DESCRIPTION OF THE TASK
List every hyphenated word that appears in the text about oiling and overhauling an old projector below, in order of appearance.

TEXT FOR ANALYSIS
○ ○ ○ ○ ○

Closer examination  suggests the fixing of the gears is less flimsy than I first thought. There

may be a "keyway", ie a slot in both gear and shaft into which a small piece of metal fits, providing positive

engagement. It must be pretty tiny, mind. Having got it the rest of the way apart, it seems obvious what the

principal cause of seizing up must have been.

 

                       

 

Pic 3 shows there are two big fat felt discs around the claw/cam area. They were bone dry and absorbed a lot of oil,

without starting to leak it out again. This seems to be an increasingly common syndrome. An old projector, maybe

unused for years, is pressed back into service and one hesitates to put too much oil in, remembering all those

injunctions in instruction books not to over-oil. So it never gets enuff oil to re-charge felt reservoirs or penetrate

fully to all the surfaces needing oil, which are anyway covered with a layer of old, dried-up gunk which has become

sticky and is certainly not doing the lubricating job it was originally applied to do. It may well be that a major

overhaul every 40 to 50 years is sensible. Another thing I found with this particular machine was that the mech as seen

in pic 4 was stiff. I wondered whether maybe fibre gears tend to grow very slightly over time, eg due to absorbing oil.

○ ○ ○ ○ ○

DATA EXTRACTS
Within DFT-LDA, Ba3P2 (P-3m1) is found to have a formation energy of -1.10 eV per atom. In the lab, Ba3P2 (phase not stated) shows a formation enthalpy of -118 kcal/mol (298 K).

Mg2Cd4ZnS7 (R3m) was studied in vdW-DF-C09 (remark: doubtful: it includes the strain energy of another functional's geometry), where its formation energy equals -0.96 eV per atom.

Within GGA-PBEsol, Al3PdZr3Si2 (P-62m) is found to have a formation energy of -0.78 eV per atom.

Within GGA-PBEsol, Pt2BaP4 (Immm) is found to have a formation energy of -0.76 eV per atom.

RuW5 (Cmmm) was studied in PET-OMat-S (machine-learned potential), where its formation energy equals 0.13 eV per atom.

MgBa2S2Br2 (I4/mmm) was studied in BLYP+D3(BJ), where its formation energy equals -2.53 eV per atom.

Within r²SCAN+rVV10, Ti3Si (Cmcm) is found to have a formation energy of -0.51 eV per atom.

Within r²SCAN+D3(BJ), Na2Cs4AsP (P-6m2) (remark: doubtful: it includes the strain energy of another functional's geometry) is found to have a formation energy of -0.43 eV per atom.

LiBSnO4 (I-4) was studied in HSE, where its formation energy equals -2.07 eV per atom.

Within r²SCAN, In3Sc6CdMg2 (C2/m) is found to have a formation energy of -0.39 eV per atom.

Within rVV10, LiBO2 (C2/c) is found to have a formation energy of -2.41 eV per atom. As measured, LiBO2 (P21/c) has a formation enthalpy of -246.7 kcal/mol (298 K).

Ga3AlSrBaO8 (P3) was studied in r²SCAN, where its formation energy equals -2.67 eV per atom.

MnCo2 (Fd-3m) was studied in r²SCAN+rVV10, where its formation energy equals -0.12 eV per atom.

Within optB86b-vdW, W2Ti2C3 (C2/m) (remark: doubtful: it includes the strain energy of another functional's geometry) is found to have a formation energy of -0.61 eV per atom.

RbFeO6Cl (P312) was studied in r²SCAN+rVV10, where its formation energy equals -0.57 eV per atom.

Within optB88-vdW, Sc2CuLiTe4 (I-42m) is found to have a formation energy of -0.94 eV per atom.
Simulation summary

Formula & Symmetry & Theory & Plasma frequency [eV] & Rms Fermi velocity [×10⁵ m/s] & Resistivity times mean free path [×10⁻¹⁶ Ω m²] & Lowest plasma frequency [eV] & Highest plasma frequency [eV] & Resistivity times mean free path along best axis [×10⁻¹⁶ Ω m²] \\
\hline
MgNi$_{6}$Al$_{3}$ & P2$_{1}$/m & DFT (r2SCAN) & 3.53 & 3.27 & 14.4 & 2.58 & 4.13 & 11.5 \\
Ba$_{8}$Sb$_{5}$S & I$\bar{4}$ & r²SCAN+rVV10 & 1.29 & 1.89 & 62.2 & 1.28 & 1.31 & 60.5 \\
La8As3Se4 & C2/m & r²SCAN+rVV10 & 2.50 & 4.00 & 34.5 & 2.40 & 2.61 & 32.1 \\
Ag$_{2}$Zn$_{3}$ & C2/m & DFT (r2SCAN) & 8.05 & 13.1 & 10.5 & 7.65 & 8.34 & 9.75 \\
YMo$_{2}$Si$_{2}$C & P4/mmm & DFT (r2SCAN) & 3.94 & 4.44 & 14.8 & 3.76 & 4.03 & 14.5 \\
Sc2PdPtGa4 & Amm2 & DFT (r2SCAN) & 4.23 & 5.58 & 16.0 & 3.75 & 4.88 & 12.0 \\
SnTaTe$_{2}$ & P$\bar{6}$m2 & r²SCAN+rVV10 & 3.42 & 4.52 & 23.8 & 1.83 & 3.98 & 18.2 \\
TiNbSnC & P6$_{3}$mc & DFT (r2SCAN) & 4.72 & 4.57 & 12.0 & 2.92 & 5.40 & 9.25 \\
V$_{12}$WSn$_{3}$ & Pmmm & DFT (r2SCAN) & 1.87 & 1.36 & 20.8 & 1.75 & 1.98 & 18.9 \\
InGa$_{5}$Sn & P4/mmm & DFT (r2SCAN) & 8.73 & 12.4 & 8.38 & 8.65 & 8.77 & 8.34 \\
Hf$_{4}$InGeC$_{2}$ & P$\bar{6}$m2 & DFT (r2SCAN) & 4.21 & 5.77 & 16.9 & 2.97 & 4.70 & 14.2 \\
NiRu2Ga3 & Cmmm & DFT (r2SCAN) & 4.73 & 7.14 & 16.2 & 4.08 & 5.27 & 13.4 \\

Calculated properties

1. CaSn$_{2}$Se$_{4}$F$_{2}$ (R$\bar{3}$m, no. 166): r²SCAN theoretical minimum direct band gap 1.26 eV
2. Cu$_{3}$WSe$_{5}$ (P$\bar{1}$, no. 2): r²SCAN+rVV10 D$_{calc}$ 7.04 g cm⁻³, energy above the lowest-energy combination of other phases 14 meV per atom, cohesive energy E$_{c}$ 4.13 eV atom⁻¹, Fermi-level density of states 0.44 per eV per atom
3. TiSi$_{3}$ (Cmcm, no. 63): r²SCAN D$_{calc}$ 3.75 g cm⁻³, cohesive energy E$_{c}$ 4.96 eV atom⁻¹, Fermi-level density of states 0.207 per eV per atom
4. AlTi$_{3}$N$_{5}$ (P3m1, no. 156): r²SCAN net magnetic moment μ 0.0 μB per atom
5. Co$_{3}$Ga$_{4}$ (P4/mmm, no. 123): r²SCAN ΔE$_{f}$ -0.2 eV atom⁻¹
6. BiNbSb$_{2}$Te$_{6}$ (P31m, no. 157): r²SCAN+rVV10 (remark: the magnetic order is undecided) net magnetic moment μ 0.1 μB per atom
7. Ti$_{3}$Si (P4$_{2}$/n, no. 86): GGA-PBEsol ΔE$_{f}$ -0.5 eV atom⁻¹
8. AlO(NO$_{3}$) (I$\bar{4}$, no. 82), (100) surface: r²SCAN+rVV10 γ$_{surf}$ 0.2 J m⁻²
9. TlBiSnO$_{6}$ (P312, no. 149): r²SCAN bulk modulus 134 GPa
10. Al$_{6}$WO$_{12}$ (R$\bar{3}$, no. 148): a learned potential, at 300 K with vibrations, on a structure that the potential relaxed and DFT didn't vibrationally corrected equilibrium volume at 300 K (machine learning interatomic potential) 8.89 Å³ per atom
11. NaCoC (Cmce, no. 64): r²SCAN D$_{calc}$ 3.70 g cm⁻³, energy above the lowest-energy combination of other phases 318 meV per atom, cohesive energy E$_{c}$ 4.15 eV atom⁻¹, Fermi-level density of states 0.18 per eV per atom
12. Mn4N3 (C2/m): r²SCAN D$_{calc}$ 6.06 g cm⁻³, energy above the lowest-energy combination of other phases 5 meV per atom, cohesive energy E$_{c}$ 4.48 eV atom⁻¹, Fermi-level density of states 0.30 per eV per atom
13. LiY (Cmcm, no. 63): r²SCAN mean atomic volume 27 Å³ per atom
14. PdGeO$_{3}$ (R$\bar{3}$, no. 148), non-spin-polarized: r²SCAN mean atomic volume 18 Å³ per atom
15. Zn2SiO4 (Imma), (010) surface: r²SCAN γ$_{surf}$ 1.1 J m⁻²
16. Mo5Si2 (P42/mmc): r²SCAN mean atomic volume 15 Å³ per atom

○ ○ ○ ○ ○

SOLUTION TO THIS PROBLEM
over-oil, re-charge, dried-up